Hi,
On Tue, Dec 9, 2008 at 8:27 AM, Stephane Bastian
<[EMAIL PROTECTED]> wrote:
> So, I wanted to know 1) if other people had trouble extending existing
> Parser? and 2) if this is an issue we should tackle?
We're of course open to contributions on issues like this, but I'm
wondering if your use case would be better served by directly using
the underlying parser library. If not, how about an extension point
like the one defined in the patch below?
BR,
Jukka Zitting
Index: src/main/java/org/apache/tika/parser/html/HtmlParser.java
===================================================================
--- src/main/java/org/apache/tika/parser/html/HtmlParser.java (revision
724309)
+++ src/main/java/org/apache/tika/parser/html/HtmlParser.java (working copy)
@@ -84,6 +84,31 @@
}
+ /**
+ * Extra handler that can be specified by the client application for
+ * additional processing of raw HTML SAX events generated by NekoHTML.
+ */
+ private ContentHandler extension;
+
+ /**
+ * Returns the configured extension handler.
+ *
+ * @return configured extension handler, or <code>null</code>
+ */
+ public ContentHandler getExtension() {
+ return extension;
+ }
+
+ /**
+ * Sets an extension handler for additional processing of the raw HTML
+ * SAX events generated by the underlying HTML parser.
+ *
+ * @param extension extension handler
+ */
+ public void setExtension(ContentHandler extension) {
+ this.extension = extension;
+ }
+
public void parse(
InputStream stream, ContentHandler handler, Metadata metadata)

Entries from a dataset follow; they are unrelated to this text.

Computed values

| Crystal | Space group | System | Functional | Remark | Result | observed |
|---|---|---|---|---|---|---|
| silver subfluoride (Ag2F) | - | (11-20) face, 7.4 Å thick | PBE | - | N(E) within ~0.2 eV of E_F 0.133 states/eV per atom | - |
| LiBeBO3 | P-1 | (010) face, 4.0 Å thick | PBEsol | - | CBM depth below vacuum 1.6 eV | - |
| TaW2Mo2C5 (tantalum tungsten molybdenum carbide) | P3m1 | H_i (q = 0), periodic cell with 40 atoms | r²SCAN | - | N(E) within ~0.4 eV of E_F 0.254 states/eV per atom | - |
| Al2GaP2As | P3m1 | (11-20) face, 7.9 Å thick | HSE06+D3(BJ) | - | calculated smallest valence-to-conduction band gap at the same k-point 2.183 eV | - |
| BAlN2 | Pmn21 | - | PBEsol | - | E_form -1.1 eV atom⁻¹ | - |
| AlVO4 (aluminum vanadium oxide) | I-4m2 | (100) face, 7.4 Å thick | PET-OMat-S (machine-learned potential) | - | surface energy σ 0.3 J m⁻² | - |
| ordered Mg0.5Zn0.5S | R3m | (11-20) face, 3.9 Å thick | PBEsol | - | VBM depth below vacuum 6.4 eV | - |
| MnCoF4 (manganese cobalt fluoride) | - | thin (100)-oriented layer, t_film ≈ 10 Å, surface ∥ parent {110}_tet, Br replacing the outermost F | r²SCAN | - | N(E) within ~0.2 eV of E_F 0.187 states/eV per atom; spin polarisation near the Fermi level -49.82 %; maximum site-projected spin moment 4.232 μ_B | - |
| Cd2HgSTe2 | Imm2 | (010) face, 8.9 Å thick | PET-OMat-S+D3(BJ) (machine-learned potential) | - | surface energy σ 0.3 J m⁻² | - |
| MgInAl10 | C2/m | - | PBE | - | mean bond length at the In site for 12-fold coordination 2.970 Å; mean bond length at the Mg site for 12-fold coordination 2.958 Å | - |
| GeSSe | P3m1 | ultrathin sheet, 1L | HSE06 | doubtful | VBM depth below vacuum 6.5 eV | - |
| GaSb (gallium antimonide) | - | - | vdW-DF-cx | - | atomic volume 30 Å3/atom | - |
| orthorhombic MgGeN2 | Pna21 | (010) surface, 10.0 Å film | LDA | - | VBM depth below vacuum 5.8 eV | - |
| KCu4Se3 | P4/mmm | neutral Cu vacancy, 32-atom cell | r²SCAN | - | mean radial displacement of the defect's first coordination shell (positive outward) -0.066 Å; greatest distance moved by any host atom 0.179 Å | - |
| SrSnS3 | Pnma | (010) surface, 3.9 Å film | r²SCAN | - | surface energy σ 0.2 J m⁻² | - |
| Ga3PBi2 | Imm2 | (100) face, 8.5 Å thick | r2SCAN+SOC | doubtful: it includes the strain energy of another functional's geometry | surface energy σ 0.4 J m⁻² | - |
| Y2O2Te | I4/mmm | (100) face, 7.8 Å thick | PBEsol | - | average nearest-neighbor distance 2.320 Å; slab thickness between the outermost nuclei 5.974 Å; shortest interatomic distance 2.079 Å | - |
| SnO | - | sheet | PBE+D3(BJ) | - | VBM depth below vacuum 5.5 eV | - |
| ordered WGe0.5Si1.5 | P4mm | - | MACE-MPA-0 (machine-learned potential) | - | bulk modulus 272 GPa | - |
| MoSeTe | P-6m2 | vanadium on the Mo site (next to 6 Se), 1/8 substitution | rev-vdW-DF2 | - | calculated energy separation between the highest filled and lowest empty states 0.000 eV | - |
| Zr2NbN3 (zirconium niobium nitride) | P-3m1 | - | PBE | - | E_form -1.5 eV atom⁻¹ | - |
| Al2GeSiO7 | Cm | - | rigid-ion Morse (force field) | - | atomic volume 10 Å3/atom | - |
| ordered Al0.5In1.5BPAs2 | C2 | - | PBE+D3(BJ) | doubtful: it includes the strain energy of another functional's geometry | E_form 0.1 eV atom⁻¹ | - |
| hawleyite (CdS) | - | - | HSE06@PBE | - | calculated largest eigenvalue gap in the neighborhood of the Fermi level 1.894 eV; calculated energy separation between the highest filled and lowest empty states 1.894 eV | band gap = 2.42 eV (sphalerite, 298 K) |
| NbW2Mo2 | C2/m | (100) surface, 13.1 Å film | PBE | - | average nearest-neighbor distance 2.667 Å; slab thickness between the outermost nuclei 11.43 Å; shortest interatomic distance 2.600 Å | - |
| AsP3 | R-3m | - | PBE+D3(BJ) | - | density ρ 4.099 g cm⁻³; average nearest-neighbor distance 2.317 Å; a-axis length 7.060 Å; c-axis length 9.450 Å; mean bond length at the As site for 3-fold coordination 2.437 Å; mean bond length at the P site for 3-fold coordination 2.330 Å | - |
| NaMoSO | R3m | - | PET-MAD-S 1.6 (machine-learned potential) | - | atomic volume 13 Å3/atom | - |
| TiSi (titanium silicide) | Cmmm | - | rev-vdW-DF2 | - | N(E) within ~0.4 eV of E_F 0.612 states/eV per atom | - |
| ordered InSe0.5S0.5 | R3m | ultrathin sheet, 1L | HSE06@PBE | doubtful | CBM depth below vacuum 4.3 eV | - |
| Zr2AlP (zirconium aluminum phosphide) | Pmn21 | - | PBE | - | N(E) within ~0.4 eV of E_F 0.372 states/eV per atom | - |
| Ta3CN2 | P-6m2 | V_N (q = 0), periodic cell with 24 atoms | PBE | - | mean radial displacement of the defect's first coordination shell (positive outward) 0.021 Å; greatest distance moved by any host atom 0.022 Å | - |
| MgO | Fm-3m | (001) surface, 10.5 Å film | vdW-DF-cx | - | calculated band gap 3.8 eV | bulk MgO (magnesia, Fm-3m): band gap = 7.8 eV |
S1 Sc1 Si1 [P4/nmm, #129] by DFT-PBEsol => ω_log 26.6 meV, λL (clean limit) 43 nm, coherence length ξ of the defect-free superconductor 2553 nm, λ × mean-squared phonon energy 322 meV²
B1 Be1 Ti1 [P63/mmc, #194] by DFT-PBEsol => ω_log 40.4 meV, λ × mean-squared phonon energy 664 meV²
Li3 Mg1 Pb4 [Im-3m, #229] by DFT-PBEsol => ω_log 5.9 meV, λL (clean limit) 32 nm, coherence length ξ of the defect-free superconductor 347 nm, Fermi-surface variation of the superconducting energy gap Δ 44 %, λ × mean-squared phonon energy 92 meV²
AgTaS2 [P-6m2] by DFT-PBEsol => ω_log 4.0 meV, λL (clean limit) 119 nm, coherence length ξ of the defect-free superconductor 480 nm, Fermi-surface variation of the superconducting energy gap Δ 169 %, λ × mean-squared phonon energy 91 meV²
C1 N1 Nb1 Ti1 [R3m, #160] by DFT-PBEsol => ω_log 33.0 meV, λL (clean limit) 38 nm, coherence length ξ of the defect-free superconductor 112 nm, Fermi-surface variation of the superconducting energy gap Δ 36 %, λ × mean-squared phonon energy 1118 meV²
A15 Mo3Sn [Pm-3n, #223] by DFT-PBEsol => ω_log 20.8 meV, λL (clean limit) 45 nm, coherence length ξ of the defect-free superconductor 675 nm, λ × mean-squared phonon energy 222 meV²
Ac1 As2 Ru2 [I4/mmm, #139] by DFT-PBEsol => ω_log 10.1 meV, λL (clean limit) 63 nm, coherence length ξ of the defect-free superconductor 106 nm, Fermi-surface variation of the superconducting energy gap Δ 79 %, λ × mean-squared phonon energy 154 meV²
Hf1 Ta1 Tc1 [Cmcm, #63] by DFT-PBEsol => ω_log 16.1 meV, λL (clean limit) 44 nm, coherence length ξ of the defect-free superconductor 553 nm, Fermi-surface variation of the superconducting energy gap Δ 78 %, λ × mean-squared phonon energy 153 meV², depairing critical current density in the clean limit 10 MA/cm²
Al1 Re2 Si2 [I4/mmm, #139] by DFT-PBEsol => ω_log 19.6 meV, λL (clean limit) 54 nm, coherence length ξ of the defect-free superconductor 423 nm, Fermi-surface variation of the superconducting energy gap Δ 76 %, λ × mean-squared phonon energy 295 meV²
H1 Hf2 Tc1 [I-4m2, #119] by DFT-PBEsol => ω_log 15.6 meV, λL (clean limit) 70 nm, coherence length ξ of the defect-free superconductor 343 nm, λ × mean-squared phonon energy 361 meV², thermodynamic critical field Hc at 0 K 11 mT
Cu1 Li2 Si2 [I41/amd, #141] by DFT-PBEsol => ω_log 27.3 meV, λ × mean-squared phonon energy 317 meV²
As2 Ba1 Ir2 [I4/mmm, #139] by DFT-PBEsol => ω_log 10.9 meV, λL (clean limit) 61 nm, coherence length ξ of the defect-free superconductor 172 nm, Fermi-surface variation of the superconducting energy gap Δ 48 %, λ × mean-squared phonon energy 130 meV²
Sc2TaWC4 [R-3m] by DFT-PBEsol => ω_log 22.2 meV, λL (clean limit) 75 nm, coherence length ξ of the defect-free superconductor 35 nm, Fermi-surface variation of the superconducting energy gap Δ 47 %, λ × mean-squared phonon energy 1355 meV²
Li1 Sb2 Sn2 [R-3m, #166] by DFT-PBEsol => ω_log 6.2 meV, λL (clean limit) 62 nm, coherence length ξ of the defect-free superconductor 289 nm, Fermi-surface variation of the superconducting energy gap Δ 26 %, λ × mean-squared phonon energy 76 meV²
Cd2 La1 [P6/mmm, #191] by DFT-PBEsol => ω_log 8.0 meV, λL (clean limit) 57 nm, coherence length ξ of the defect-free superconductor 164 nm, Fermi-surface variation of the superconducting energy gap Δ 68 %, λ × mean-squared phonon energy 59 meV²
LiRh2P [Fm-3m] by DFT-PBEsol => ω_log 16.3 meV, λ × mean-squared phonon energy 123 meV², thermodynamic critical field Hc at 0 K 0 mT
LaCuSn3 [I4mm] by DFT-PBEsol => ω_log 4.6 meV, λL (clean limit) 52 nm, coherence length ξ of the defect-free superconductor 215 nm, Fermi-surface variation of the superconducting energy gap Δ 36 %, λ × mean-squared phonon energy 56 meV²
Cu1 Pb1 Y1 [P63mc, #186] by DFT-PBEsol => ω_log 12.3 meV, λ × mean-squared phonon energy 17 meV²
CuBe [Cmcm] by DFT-PBEsol => ω_log 27.9 meV, λ × mean-squared phonon energy 471 meV²
Cd1 Ni3 Zn2 [P4/mmm, #123] by DFT-PBEsol => ω_log 13.8 meV, λ × mean-squared phonon energy 40 meV²
Ti2AlN [P63/mmc] by DFT-PBEsol => ω_log 34.8 meV, λ × mean-squared phonon energy 480 meV²
As1 Cu1 Na1 [P4/nmm, #129] by DFT-PBEsol => ω_log 12.5 meV, λ × mean-squared phonon energy 76 meV²
Li2ZnSi [P63/mmc] by DFT (r2SCAN) => ω_log 24.9 meV, λep⟨(ħω)²⟩ with the r²SCAN functional 191 meV²
Pt1 Ra2 [P-3m1, #164] by DFT-PBEsol => ω_log 5.3 meV, λ × mean-squared phonon energy 6 meV²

According to DFT-PBEsol, CsKNa2SeTe (P4mm, no. 99) has a C44 of 7.84 GPa, an energy of mixing ΔE_mix (reference states: K2Na2SeTe and Cs2Na2SeTe, both in space group P4mm) of 6.245 meV per atom, a Poisson's ratio νH in the Hill approximation of 0.284, a vL (polycrystal) of 2.977 km s⁻¹, a transverse sound velocity vt of the polycrystalline aggregate of 1.635 km s⁻¹ and a Debye temperature from elastic constants of 168.0 K.
According to DFT-PBEsol, the (001) surface of Sc2Ti2CBi2 (I4/mmm) (14.9 Å film) has a surface energy σ of 0.58 J/m2.
According to PBEsol+D3, the (100) surface of AuSnSb2 (Cmmm) (11.8 Å film) has a D(E) averaged from about 0.2 eV below to about 0.2 eV above EF of 0.524 states/eV per atom.
At the DFT (LDA) level, V2Sn3Te10 (C2/m, no. 12) shows a D(E) averaged from about 0.4 eV below to about 0.4 eV above EF of 0.682 states/eV per atom.
At the DFT-PBEsol level, the (100) surface plane of SrLa4Pt4 (I4/m, no. 87) (t_film = 14.3 Å) shows a work function φ of 3.07 eV.
According to r2SCAN+SOC, a substitutional As impurity at the N site (site 3 of 4) in In5GaN4Sb2 (Cm, no. 8) (As doping level: 12.5%) has a D(E) averaged from about 0.4 eV below to about 0.4 eV above EF of 0.122 states/eV per atom.
At the HSE12s level, NiCu3O6 (Cmmm, no. 65) shows a highest spin moment of any atom of 1.217 μB.
At the HISS level, the (110) surface of Hg2SSe (I-42d) (6.4 Å film) shows a VBM depth below vacuum of 6.20 eV.
According to DFT (r2SCAN), a neutral vacant N site (next to 1 Al and 5 Ta) in Ta2MoAlN2 (P4/nmm, no. 129) (calculated in a cell of 48 atoms) has a mean radial shift ⟨Δr⟩ of the defect's first neighbours (negative if inward) of -0.099 Å and a maximum host-atom displacement Δr_max of 0.289 Å.
At the SevenNet-l3i5 (machine-learned potential) level, the (010) surface of LaBiO2Se (P21/m) (4.1 Å film) shows a surface energy σ of 0.46 J/m2.
At the v2-sregTM level, a (100)-oriented film of Sc2Se (~7 Å thick, outermost Sc replaced by Lu) shows a work function φ of 3.46 eV.
According to N12-SX, a neutral vacant O site (site 3 of 5) in ScAgH4Cr2O10 (P-1, no. 2) (calculated in a cell of 36 atoms) (remark: doubtful: differences from other cells or methods may come from unequal k-meshes, smearings or other settings) has a highest spin moment of any atom of 0.881 μB.
According to DD-r2SCANH, LaInOSe2 (Aem2, no. 39) has a calculated width of the largest electronic gap close to EF of 2.060 eV and a calculated gap between the highest occupied and lowest unoccupied levels of 2.060 eV.
At the r2SCAN+rVV10 level, the (001) surface plane of TaPt2 (Cmcm, no. 63) (t_film = 11.8 Å) shows a work function φ of 5.05 eV.
According to DFT-PBEsol, a substitutional Mg impurity at the Bi site in AuBiOS (Cmme, no. 67) (1 out of 8) has a D(E) averaged from about 0.4 eV below to about 0.4 eV above EF of 0.129 states/eV per atom.
At the DFT-PBEsol level, the (100) surface of SrZnGa2Sn (Imm2) (6.7 Å film) shows a work function φ of 4.03 eV.
According to DFT-PBEsol, a substitutional Au impurity at the Nb site in A15 Nb3Ir (1 out of 24) (remark: doubtful) has a substitutional energy of 0.81 eV.
At the hybrid DFT (HSE06) level, a (110)-oriented film of CaLaCuGa (~10 Å thick, outermost Ca replaced by Ba) shows a calculated E_gap of 0.00 eV.
At the DFT-PBEsol level, a substitutional Sn impurity at the Fe site in Rb3FeO3 (C2/m, no. 12) (1 out of 6) shows a net spin magnetization integrated over the cell of 4 μB and a highest spin moment of any atom of 3.396 μB.
At the BEEF-vdW level, the (010) surface plane of Sc3Hf2NbN6 (C2/m, no. 12) (t_film = 14.1 Å) (remark: doubtful: it includes the strain energy of another functional's geometry) shows a surface energy σ of 2.84 J/m2.
At the DFT-PBEsol level, Be2SnSiP4 (I-4, no. 82) shows a directional harmonic mean hole mass ⟨1/mh*⟩⁻¹ of 0.258 m_e, a Voigt–Reuss–Hill shear modulus of 58.55 GPa, a Young's modulus (Voigt–Reuss–Hill average) of 143.5 GPa, a C11 of 145.1 GPa and a C12 of 58.25 GPa.
At the mBEEF level, a substitutional Au impurity at the Pt site (next to 5 Ag and 3 Pt) in Sr2Pt5Ag5 (Pmmm, no. 47) (1 out of 10) (remark: doubtful: it includes the strain energy of another functional's geometry) shows a substitutional energy of -0.10 eV.
According to MS0, the (010) surface of CuHg2InSe4 (Cm) (10.5 Å film) has a conduction band minimum below the vacuum level of 4.45 eV.
At the DFT (LDA) level, a substitutional La impurity at the Sr site in SrPdAg4 (F-43m, no. 216) (1 out of 4) (remark: doubtful: the average over energy may be far from the value at the Fermi level itself, and can even change the other way) shows a D(E) averaged from about 0.4 eV below to about 0.4 eV above EF of 0.343 states/eV per atom.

Computed values

We ran PBEsol on Cd substituting for Mg in MgZr2N3 in Pnma (1 in 8) and found that its substitution energy E_sub is 3.29 eV.
When a RuRh₃(101̄0) slab in P6₃/mmc (9.3 Å thin film) is calculated with HISS, the calculated band gap Eg is 0.00 eV.
When Y₄PtSe₂S in P2/m is calculated with N12, the average DOS within approximately ±0.4 eV of the Fermi level is 0.554 states/eV per atom.
When N_O (next to 2 W) in WTiO₄ in Pmc2₁ (substitution level 1/16) is calculated with HSE06, the substitution energy E_sub is 0.95 eV.
When Ni_Nb in A15 Nb₃Ge (substitution level 1/24) is calculated with WC, the average DOS within approximately ±0.4 eV of the Fermi level is 0.939 states/eV per atom.
When neutral Nbᵢ in NbWV₂S₈ in Pmm2 (24-atom cell, chemical potentials of the pure elements) is calculated with OFR2 (remark: doubtful: it includes the strain energy of another functional's geometry), the defect formation energy is -1.78 eV.
We ran PBEsol on MgNi₅P₂ in Immm and found that its average DOS within approximately ±0.4 eV of the Fermi level is 0.557 states/eV per atom.
We ran r2SCAN on the (11-20) surface of Ca2Cu2PAs in P-6m2 (4.1 Å film) and found that its nearest-neighbor distance averaged over all atoms is 2.436 Å, its z_max − z_min of the slab's atomic positions is 2.177 Å and its shortest interatomic distance is 2.217 Å.
We ran PBEsol on the (010) surface of Rh5Si3 in Pbam (15.2 Å film) and found that its average DOS within approximately ±0.2 eV of the Fermi level is 0.586 states/eV per atom.
We ran MEAM (force field) on a Pt₂Ni(100) slab in I4/mmm (6.8 Å thin film) and found that its surface formation energy is 2.11 J m⁻².
When Ca3Pd4Bi2 in C2/m is calculated with PET-OMat-S (machine-learned potential), the G_VRH is 18.45 GPa, the modulus of elasticity (Hill average) is 49.57 GPa, the isotropic Poisson ratio (VRH) is 0.343, the polycrystalline longitudinal elastic wave velocity vl is 3.247 km/s, the S-wave velocity of the polycrystalline material is 1.586 km/s and the Debye temperature derived from elastic moduli is 183.3 K.
We ran PBEsol+D3(BJ)-ATM on Sb₂S₂Te in R3m and found that its elastic stiffness coefficient c13 is 34.81 GPa, its elastic stiffness coefficient c33 is 65.93 GPa, its elastic stiffness coefficient c44 is 39.80 GPa and its isotropic Poisson ratio (VRH) is 0.248.
When a neutral H interstitial in RbNaPtF6 in P312 (27-atom cell) is calculated with LDA, the total spin moment ms of the cell is 1 Bohr magnetons and the largest atomic spin magnetic moment is 0.636 Bohr magnetons.
When a sodium-on-cobalt substitution in delafossite PtCoO₂ (sublattice concentration 1/7) is calculated with PBEsol+DMFT, the max. long-lived d moment (PM state) is 0.006 Bohr magnetons and the max. instantaneous d moment is 1.069 Bohr magnetons.
When Ge_Ga (site 1 of 2) in MgScGa₆ in P4/mmm (substitution level 1/24) is calculated with r2SCAN (remark: doubtful), the substitution energy E_sub is 0.24 eV.
When a TiTaNi₂Si₂(010) slab in Amm2 (3.9 Å thin film) is calculated with MVS, the average DOS within approximately ±0.2 eV of the Fermi level is 0.954 states/eV per atom.
When a sheet of TiMoSe4 in C2/m (1 layer) is calculated with MS1, the work function Φ is 5.73 eV.
When neutral V_Cl in TiClI₂ in Ama2 (supercell size: 32 atoms) is calculated with r2SCAN+D3(BJ), the mean outward NN displacement Δr around the defect is 0.452 Å and the maximum host-atom displacement is 0.473 Å.
We ran PBEsol on a (010)-oriented slab of RbCo₃O₆ (approximately 13 Å thick, indexed in the ordered unit cell, with Ir on the outermost Co sites) (remark: doubtful) and found that its magnetization M is 0.20 μB/atom.
We ran HISS on Ta₂Pt₂Se₅Te₃ in P3m1 and found that its average DOS within approximately ±0.4 eV of the Fermi level is 0.306 states/eV per atom.
We ran PBEsol on a neutral N vacancy in Ba2IrAgN in P4/mmm (30-atom cell) and found that its average DOS within approximately ±0.4 eV of the Fermi level is 0.456 states/eV per atom.
When Y4Hf2As5P in Cm is calculated with r2SCAN, the E_f is -1.62 eV/atom.
We ran PBEsol on Cd6Sn2S4TeSe3 in Fmm2 and found that its average DOS within approximately ±0.4 eV of the Fermi level is 0.143 states/eV per atom and its enthalpy of mixing ΔH_mix from the Pmm2 end members Cd₃SnS₂Se₂ and Cd₃SnS₂Te₂ is 2.078 meV per atom.
When a Co₂Pd(101̄0) slab in P6̄2m (11.7 Å thin film) is calculated with HSE06, the work function Φ is 4.33 eV.
When Mg₃GaSn₄ in Pmmm is calculated with PBEsol (remark: doubtful), the average DOS within approximately ±0.4 eV of the Fermi level is 0.400 states/eV per atom.
When SrAl3Si in I4mm is calculated with r2SCAN, the average DOS within approximately ±0.4 eV of the Fermi level is 0.372 states/eV per atom.
When a HfZrCTe(112̄0) slab in P3̄m1 (3.5 Å thin film) is calculated with rev-vdW-DF2, the calculated band gap Eg is 0.00 eV.
When LaAuS₂ in C2/m is calculated with PBEsol, the E_f is -1.32 eV/atom.
We ran optPBE-vdW on a Sc₂NbSi₂(100) slab in P4/mbm (13.7 Å thin film) and found that its average DOS within approximately ±0.2 eV of the Fermi level is 1.058 states/eV per atom.
We ran PBEsol on Cu₄ZrS₄ in I4̄2m and found that its directionally averaged hole effective mass (harmonic mean) is 1.577 mₑ, its G_VRH is 36.77 GPa, its modulus of elasticity (Hill average) is 96.73 GPa, its elastic stiffness coefficient c11 is 140.4 GPa and its elastic stiffness coefficient c12 is 56.09 GPa.
When AlSe in Cm is calculated with HSE06+D3(BJ), the calculated band gap Eg is 1.88 eV.
When neutral Cᵢ in Nb₂MoSi₂ in P4/mbm (supercell size: 30 atoms) is calculated with HSE06, the average DOS within approximately ±0.4 eV of the Fermi level is 0.514 states/eV per atom.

r2SCAN+rVV10 gives a Mo dopant on a Ru site in rutile-type RuO₂ (1 of 8 replaced) a ΔE_sub of -2.62 eV.
Measurements on bulk MoP2 (orthorhombic Cmc21) find a band gap of 0 eV (metallic, no gap). WC predicts that the (100) surface of MoP2 in Cmc21 (9.4 Å film) has a theoretical energy gap of 0.00 eV.
HSE06 hybrid DFT gives Ga₂CaSiN₄ in I4̄2m an average electron effective mass of 0.25 m₀.
DFT (PBEsol) gives neutral Sn on the S site (next to 1 Cd and 5 Pb) in SnCdPb₆S₈ in P2/m (32 atoms per supercell, pure elements as reference) an E_form of 2.75 eV.
r2SCAN meta-GGA gives a Bi dopant on a Se site (site 1 of 2) in Cu₃PS₂Se₂ in Pmn2₁ (1 of 8 replaced) a ΔE_sub of 1.82 eV.
r2SCAN meta-GGA predicts that Fe substituting for Ir (13-fold site) in Ti2Ir6B in P4/mmm (1 in 24) has a D(E) averaged from about 0.4 eV below to about 0.4 eV above EF of 0.358 states/eV per atom, a near-EF spin polarization of -1.41 %, a total spin moment per cell of 1.438 μB and a largest on-site spin moment of 2.142 μB.
r2SCAN meta-GGA predicts that a neutral Te vacancy defect in Cd₃MgTe₄ in I4̄2m (calculated in a cell of 32 atoms) has an average displacement of first-nearest-neighbor atoms away from the defect site of -0.311 Å and a maximum host-atom displacement of 1.156 Å.
HSE12s gives Hg₂SeTe in Pmn2₁ a theoretical energy gap of 0.00 eV.
r2SCAN meta-GGA gives Zn₃S₂Se in P3m1 a cell parameter a of 3.874 Å, a c-axis length of 9.496 Å, a crystal density of 4.564 g/cm³, a nearest-neighbor distance averaged over all atoms of 2.349 Å and a shortest interatomic distance of 2.328 Å.
DFT-LDA predicts that a neutral Al vacancy (site 4 of 5) in InGaAl5P7 in R3m (42-atom cell, from the pure elements) (remark: doubtful: it includes the strain energy of another functional's geometry) has an E_form of 5.29 eV.
DFT-LDA gives neutral interstitial N in Al₆MoTi in P4/mmm (32 atoms per supercell, pure elements as reference) (remark: doubtful: it includes the strain energy of another functional's geometry) an E_form of -0.92 eV.
HSE06 hybrid DFT gives L12 Ir₃Ta in Pm3̄m a D(E) averaged from about 0.4 eV below to about 0.4 eV above EF of 0.222 states/eV per atom.
HISS predicts that the CuScSe₂ (112̄0) surface in P3m1 (film 15.5 angstroms in thickness) (remark: doubtful: it includes the strain energy of another functional's geometry) has a specific surface energy of 0.59 J m-2.
r2SCAN+D3(BJ) predicts that a freestanding sheet of CdBr₂ in R3̄m (1 ML) has an E_vac − E_CBM of 3.60 eV.
DFT (PBEsol) predicts that neutral S on the Pd site (6-fold site) in Pd₃S₄ in Fd3̄m (calculated in a cell of 56 atoms) has a D(E) averaged from about 0.4 eV below to about 0.4 eV above EF of 0.457 states/eV per atom.
MACE-MPA-0 (machine-learned potential) predicts that a Cu dopant on a Zn site (site 3 of 3) in Zn₆CdO₇ in Imm2 (1 of 12 replaced) has a ΔE_sub of 2.28 eV.
PET-OMAD-S (machine-learned potential) predicts that the W₅Ta₄ (101) surface in I4/mmm (film 12.1 angstroms in thickness) has a specific surface energy of 3.46 J m-2.
DFT (PBEsol) gives GaInNa₂S₄ in I4̄ a crystal density of 3.063 g/cm³, a nearest-neighbor distance averaged over all atoms of 2.423 Å, a cell parameter a of 6.406 Å, a c-axis length of 9.479 Å and a mean bond length at the Na site for 4-fold coordination of 2.771 Å.
r2SCAN meta-GGA gives Al₄NiCo₅Ta₂ in I4/mmm a volume per atom of 12.2 A^3/atom.
SevenNet-l3i5 (machine-learned potential) gives the Sn₂NiAuBa (100) surface in P4/nmm (film 7.0 angstroms in thickness) a specific surface energy of 0.46 J m-2.
r2SCAN meta-GGA predicts that neutral Mg on the In site in In₂Mg₅Sr in Immm (calculated in a cell of 24 atoms) has an average displacement of first-nearest-neighbor atoms away from the defect site of 0.025 Å and a maximum host-atom displacement of 0.052 Å.
MACE-MPA-0+D3(BJ) (machine-learned potential) predicts that H₆Cd₂SeSBr₆ in P1 has a volume per atom of 23.9 A^3/atom.
DFT (PBEsol) predicts that PtRh₂Ir in R3̄m has a ΔHf of -0.03 eV atom⁻¹.
TM gives an Ag dopant on a Zn site (next to 2 Pd and 10 Zn) in Zn₈Pd in I4/mmm (1 of 24 replaced) (remark: doubtful: it includes the strain energy of another functional's geometry) a ΔE_sub of -0.09 eV.
HSE06 hybrid DFT gives neutral Al on the P site (site 3 of 7) in AlGaIn₅P₇ in R3m (calculated in a cell of 42 atoms) a theoretical HOMO-LUMO gap of 0.000 eV.
PET-OMat-S (machine-learned potential) gives Hf4GeSi in I422 a ΔHf of -0.69 eV atom⁻¹.
When Ga (Cmce) is measured, the mean surface energy is 0.77 J/m² (293 K). HSE06 hybrid DFT predicts that the body-centered tetragonal Ga (001) surface (film 11.2 angstroms in thickness) (remark: doubtful: it includes the strain energy of another functional's geometry) has a specific surface energy of 0.46 J m-2.
In the lab, Al5Rh2 (P63/mmc) shows a = 7.893, c = 7.854 Å (D8_11). r2SCAN meta-GGA gives Al₅Rh₂ in P6₃/mmc a cell parameter a of 7.897 Å and a c-axis length of 7.839 Å.
r2SCAN+rVV10 predicts that Ga substituting for Zn (next to 3 Pd) in Ba4PdCuZn2 in P-6m2 (1 in 8) has a ΔE_sub of -0.42 eV.
r2SCAN+rVV10 predicts that a freestanding sheet of CrCu₂Se₄ in I4̄2m (3-layer slab) has an E_vac − E_CBM of 4.90 eV.
HSE06@PBE predicts that the (10-10) surface of Al2GaB3N6 in P31m (12.8 Å film) has a theoretical energy gap of 3.73 eV.
HSE12 predicts that the (11-20) surface of Al5PAsSb3 in R3m (6.3 Å film) has an E_vac − E_CBM of 4.76 eV.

throws IOException, SAXException, TikaException {
@@ -102,9 +127,17 @@
new MatchingContentHandler(getTitleHandler(metadata), title),
new MatchingContentHandler(getMetaHandler(metadata), meta));
+ // Simplify the HTML for Tika clients
+ handler = new XHTMLDowngradeHandler(handler);
+
+ // Add the configured extension, if any
+ if (extension != null) {
+ handler = new TeeContentHandler(handler, extension);
+ }
+
// Parse the HTML document
SAXParser parser = new SAXParser();
- parser.setContentHandler(new XHTMLDowngradeHandler(handler));
+ parser.setContentHandler(handler);
parser.parse(new InputSource(Utils.getUTF8Reader(stream, metadata)));
}